Morson is the Lawrence B. Dumas Professor of the Arts and Humanities and a Professor of Slavic Languages and Literatures at Northwestern University. His work ranges over a variety of areas: literary theory (especially narrative); the history of ideas, both Russian and European; a variety of literary genres (especially satire, utopia, and the novel); and his favorite writers — Chekhov, Gogol, and, above all, Dostoevsky and Tolstoy. He is especially interested in the relation of literature to philosophy. He is the author of many articles and several books, including: Prosaics and other provocations; Empathy, open time, and the novel (2018); The Long and the short of it: From aphorism to novel, Narrative and Freedom (2012): The Shadows of Time (1996); Mikhail Bakhtin: Creation of a Prosaics (co-authored with Caryl Emerson, 1990); and Hidden in Plain View: Narrative and Creative Potentials in “War and Peace” (1988).

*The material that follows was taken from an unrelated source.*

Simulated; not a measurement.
{"formula": "ZrSi2", "space_group": "Cmcm", "property": "relaxed structure and ground state", "method": {"name": "vdW-DF3-opt2", "program": "VASP 6.6.1", "in_general": "The crystal is relaxed with density functional theory in VASP, a plane-wave PAW code, using vdW-DF3-opt2, a nonlocal van der Waals functional, with spin. DFT starts from a learned potential's guess (PET-MAD or PET-OMat) where that lies near the starting structure, and from the starting structure too where the guess goes far. A few collinear magnetic orders are tried wherever a moment survives, and the relaxation keeps the starting symmetry unless such an order lowers it. All this is at 0 K, for perfectly ordered crystals, without zero-point energy, spin–orbit coupling or a Hubbard U. VASP gives the energies, forces and stresses, and our own optimiser moves the atoms and the cell, with the stress corrected for the finite cutoff."}, "structure": {"cell": {"a": 3.693, "b": 14.754, "c": 3.67}, "sites": [["Zr", "4c", 0, 0.1055, 0.25], ["Si", "4c", 0, 0.4466, 0.25], ["Si", "4c", 0, 0.7497, 0.25]], "relaxed_in": "vdW-DF3-opt2", "starting_structure": "a measured one from the Crystallography Open Database", "before_relaxation": {"space_group": "Cmcm", "cell": {"a": 3.706, "b": 14.735, "c": 3.672}, "sites": [["Zr", "4c", 0, 0.1054, 0.25], ["Si", "4c", 0, 0.4478, 0.25], ["Si", "4c", 0, 0.7504, 0.25]]}}, "values": {"volume_Å3_per_atom": 16.66, "density_g_per_cm3": 4.9, "formation_energy_eV_per_atom": -0.685, "band_gap_eV": 0.0, "magnetic_order": "none"}, "measured": ["Measured at an unlisted temperature: a = 3.706 Å, b = 14.735 Å and c = 3.672 Å (Zatorska et al., Journal of Alloys and Compounds 346, 154, 2002; COD 1532424). The relaxed volume is 0.3% smaller. In the measured cell, the relaxed fractional coordinates put every atom within 0.02 Å of its measured place."], "notes_on_the_results": {"notes": ["Relaxed ZrSi₂: space group Cmcm, 6 atoms in the primitive cell, 16.66 Å³ per atom, 4.90 g/cm³", "Neighbours: Zr has 10 Si (4 at 2.71, 4 at 2.82 and 2 at 2.98 Å) and 6 Zr (2 at 3.61, 2 at 3.67 and 2 at 3.69 Å). Si1 has 2 Si at 2.42 Å (99° apart) and 6 Zr (4 at 2.71 and 2 at 2.98 Å). Si2 has 4 Si at 2.60 Å and 4 Zr at 2.82 Å.", "Formation energy: −0.685 eV per atom, from hcp Zr (space group P6_3/mmc) and Si (space group Fd-3m).", "Magnetism: no moments. No lower state came from starting with parallel spins.", "Band gap (vdW-DF3-opt2): none, so it is a metal. Its electrons could fill whole bands, but these overlap the next by at least 0.95 eV. The density of states at the Fermi level, averaged over about 0.1 eV, is 0.23 per eV per atom."]}, "run_times": {"this_calculation": ["VASP, vdW-DF3-opt2 single point, 4 runs (6 atoms): from 25 s (48 k-points, spin-polarised, light settings) to 62 s (448 k-points) on 16 vCPUs (AMD EPYC), summing to 2.6 min.", "The learned potential PET-OMat, finite-difference Hessian to precondition DFT's relaxation, 2 runs (6 atoms): 10 to 15 s each on 4 vCPUs (Intel Xeon).", "VASP, vdW-DF3-opt2 relaxation, 2 runs (6 atoms, 4 steps): 84 s (216 k-points) and 2.1 min (448 k-points) on 16 vCPUs.", "VASP, vdW-DF3-opt2 single point with band energies (6 atoms, 448 k-points, bands at 214 k-points): 2.3 min on 16 vCPUs (AMD EPYC).", "Together these used 2.3 vCPU-hours."]}}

Schapiro is the 16th president of Northwestern University, and is a professor of economics in Northwestern’s Judd A. and Marjorie Weinberg College of Arts and Sciences and also holds appointments in the J. L. Kellogg School of Management and the School of Education and Social Policy. He has written many articles and several books, including: The Student Aid Game: Meeting Need and Rewarding Talent in American Higher Education (with Michael McPherson, 1998); Keeping College Affordable: Government and Educational Opportunity (with Michael McPherson, 1991); and the edited volume: The Fabulous Future? America and the World in 2040 (with Gary Saul Morson, 2015).